If we were able to describe every detail of a target image, then the model should theoretically be able to generate that image in one-step, since there is only one possibility, we don’t have to worry about the mse averaging problem.

Extend that concept out from text to the general idea of conditioning, and we can understand how the model overcomes the mse averaging problem during inference.

At each step:

input current noisy image to the model
the model predicts an output averaging all probability-weighted possibilities constrained by the current conditioning (technically this is usually through a proxy like $\epsilon$ or $v$ )
the inference process takes a small step in that direction, reducing noise in the image
repeat until finished

Understand that the noisy image is effectively another form of conditioning.

As the noise reduces, the range of possibilities for the next model invocation iteratively narrows, overcoming the averaging problem a little bit at a time. Hence, “Progressive Self-Generated Conditioning”.

In the DDPM paper, this progressive step is written as $p_\theta(x_{t-1} \mid x_t)$ , which means the possibilities for the next less-noisy image $x_{t-1}$ are conditioned on the current noisy image $x_t$ .

All this in mind, it is easy to see why diffusion models must do inference step-by-step.

In practice, models are frequently post-trained with inherent biases which form implicit conditioning. This process has tradeoffs but is usually a net win for output quality.

Samplers

Loading sampler simulation...

The role of the sampler is simple: convert the model’s output into a step that reduces the noise in our current image estimate.

In math terms: The sampler decides how to turn $x_t$ into $x_{t-1}$ (remember t goes from 999 [pure noise] to 0 [no noise]).

A few things are happening here:

During inference, we usually run far fewer timesteps (around 20-50) than we use during training (typically 1000).
We keep the training timestep schedule and map each inference step onto it (for example, inference step 20 maps to training step 999, 19 to 949, and so on).
The sampler moves from one inference step to the next (18 -> 17, then 17 -> 16), while mapping each move to the corresponding target noise level (alpha and sigma) from the training schedule.
This creates a speed/quality tradeoff: fewer inference steps are much faster, but pushing too low can hurt detail, stability, and fidelity.
Step spacing also matters: how you choose and distribute those 20-50 inference steps across the 1000 training steps (linear, non-linear, etc.) can significantly affect final quality.

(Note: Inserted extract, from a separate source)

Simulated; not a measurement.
{"formula": "AgNb2Se2S4", "space_group": "C2/m", "property": "orbital make-up of the electronic states", "method": {"name": "r²SCAN+rVV10, with Löwdin's projections of the states", "program": "our DFT code", "known_error": "In our tests on 61 crystals, our DFT code and VASP agreed within 0.05 eV on a centre and 1 point on a share nine times in ten, but another choice of orbitals often changes a share by 10 to 60% of itself, and typically moves a centre by 0.1 eV, or by 0.3 for an early metal's d and 0.7 for a metal's p."}, "notes": ["Our DFT code projects the states on free atoms' orbitals, made orthogonal by Löwdin's method, and our own script averages over energy, so counts and shares are approximate.", "A shell's centre is the mean energy of the middle 80% of its filled states, over all its element's atoms, and its marks are the means around their 10% and 90% points. Its count includes its share of the bonds, so a formally empty shell has one too.", "Energies are from the Fermi level, and states are counted down to −12 eV, or −17 for Nb 4d, Se 4p and S 3p. A shell may have gaps between its marks, so its centre is a mean and needn't be a level. Weight in a distant band can pull a mark far out, and the centre too.", "Densities of states are of both spins, and are converged to about 5%, except beside narrow peaks and in dips. Those at the Fermi level are averaged over about 0.1 eV, so beside a steep edge they take in its tail.", "The rest of the states lies in shells that aren't named, such as most elements' outer s, or in no orbital, as between the atoms. Most metals' empty p shells aren't projected on, so their neighbours' counts and shares take in part of that weight.", "These states are calculated without spin–orbit coupling, which would split Se 4p."], "values": {"filled_shells": {"Ag 4d": {"electrons_per_atom": 9.6, "centre_eV": -5.15, "lower_mark_eV": -6.1, "upper_mark_eV": -3.4}, "Nb 4d": {"electrons_per_atom": 3.9, "centre_eV": null, "lower_mark_eV": null, "upper_mark_eV": -1.3}, "Se 4p": {"electrons_per_atom": 4.3, "centre_eV": -3.03, "lower_mark_eV": -5.6, "upper_mark_eV": -1.0}, "S 3p": {"electrons_per_atom": 4.4, "centre_eV": -3.37, "lower_mark_eV": -5.7, "upper_mark_eV": -1.3}}, "states_at_the_fermi_level_per_eV_per_atom": 0.6, "mean_states_per_eV_per_atom_in_ranges_from_the_fermi_level": {"−1.5 to 0 eV": 0.36, "−0.3 to 0 eV": 0.39, "0 to 0.3 eV": 0.41, "0 to 1.5 eV": 0.36}, "shares_at_the_fermi_level_percent": {"Se 4p": 36, "S 3p": 26, "Nb 4d": 21, "Ag 4d": 11, "the rest": 6}, "states_at_the_fermi_level_per_eV_per_atom_of_its_element": {"Ag 4d": 0.58, "Nb 4d": 0.57, "Se 4p": 0.97, "S 3p": 0.36}}, "structure": {"cell": {"a": 12.282, "b": 3.292, "c": 10.089, "beta": 113.09}, "sites": [["Ag", "2a", 0, 0, 0], ["Nb", "4i", 0.3138, 0, 0.7029], ["Se", "4i", 0.0096, 0, 0.2608], ["S", "4i", 0.2173, 0, 0.1323], ["S", "4i", 0.3334, 0, 0.4537]], "relaxed_in": "r²SCAN+rVV10", "starting_structure": "a calculated one from the Open Quantum Materials Database"}, "ground_state": {"method": "r²SCAN+rVV10", "program": "our DFT code", "energy_above_hull_meV_per_atom": 82, "magnetic_order": "none"}, "notes_on_the_results": {"notes": ["Part of Nb 4d lies far down, among the s bands, which pull its lower mark down to −10.1 eV, and can pull its centre too, which comes out at −3.82 eV, so neither is given as a value.", "Within 1.5 eV of the Fermi level the density of states, per eV and atom and averaged over about 0.1 eV, is highest (0.70) at the lower end of that range. Within 1.5 eV of the Fermi level it is lowest (0.13) at −0.30 eV."]}, "run_times": {"this_property": ["Our DFT code, r²SCAN+rVV10 single point with density of states (9 atoms, 11×11×11 k-mesh, 21×21×21 k-mesh for the density of states): 3.1 min on 16 vCPUs (Intel Xeon)."]}}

There are different types of samplers:

Ancestral (stochastic) samplers: DDPM, Score SDE predictor-corrector.
Implicit/deterministic samplers: DDIM.
Higher-order ODE/SDE solver samplers: PNDM, DPM-Solver, DPM-Solver++.

Samplers are somewhat of a deep topic, and while useful to understand in their own right, we won’t be diving deep into them in this post.

Key Takeaways

Diffusion training is conceptually simple: add noise at a chosen timestep and train on a proxy target (x0, epsilon, or v) for clean-image recovery.
Variance-preserving noise keeps overall signal energy stable as we trade off image content and noise across timesteps.
A one-shot jump from pure noise is hard because MSE pushes the model toward averages over many plausible outputs.
Step-by-step inference works because each denoising step narrows possibilities and provides better conditioning for the next step.
The sampler is the mechanism that converts model output into the next less-noisy state.
Inference usually uses far fewer steps than training, so sampler choice and step spacing directly control the speed vs quality tradeoff.

Where to Go Next

Read the original DDPM paper and then DDIM to connect this intuition to the standard formulations.
Study a known-good minimal implementation: minDiffusion. It is compact and easy to trace step-by-step.
Further research: Variational AutoEncoders, Latent Diffusion, and Classifier Free Guidance.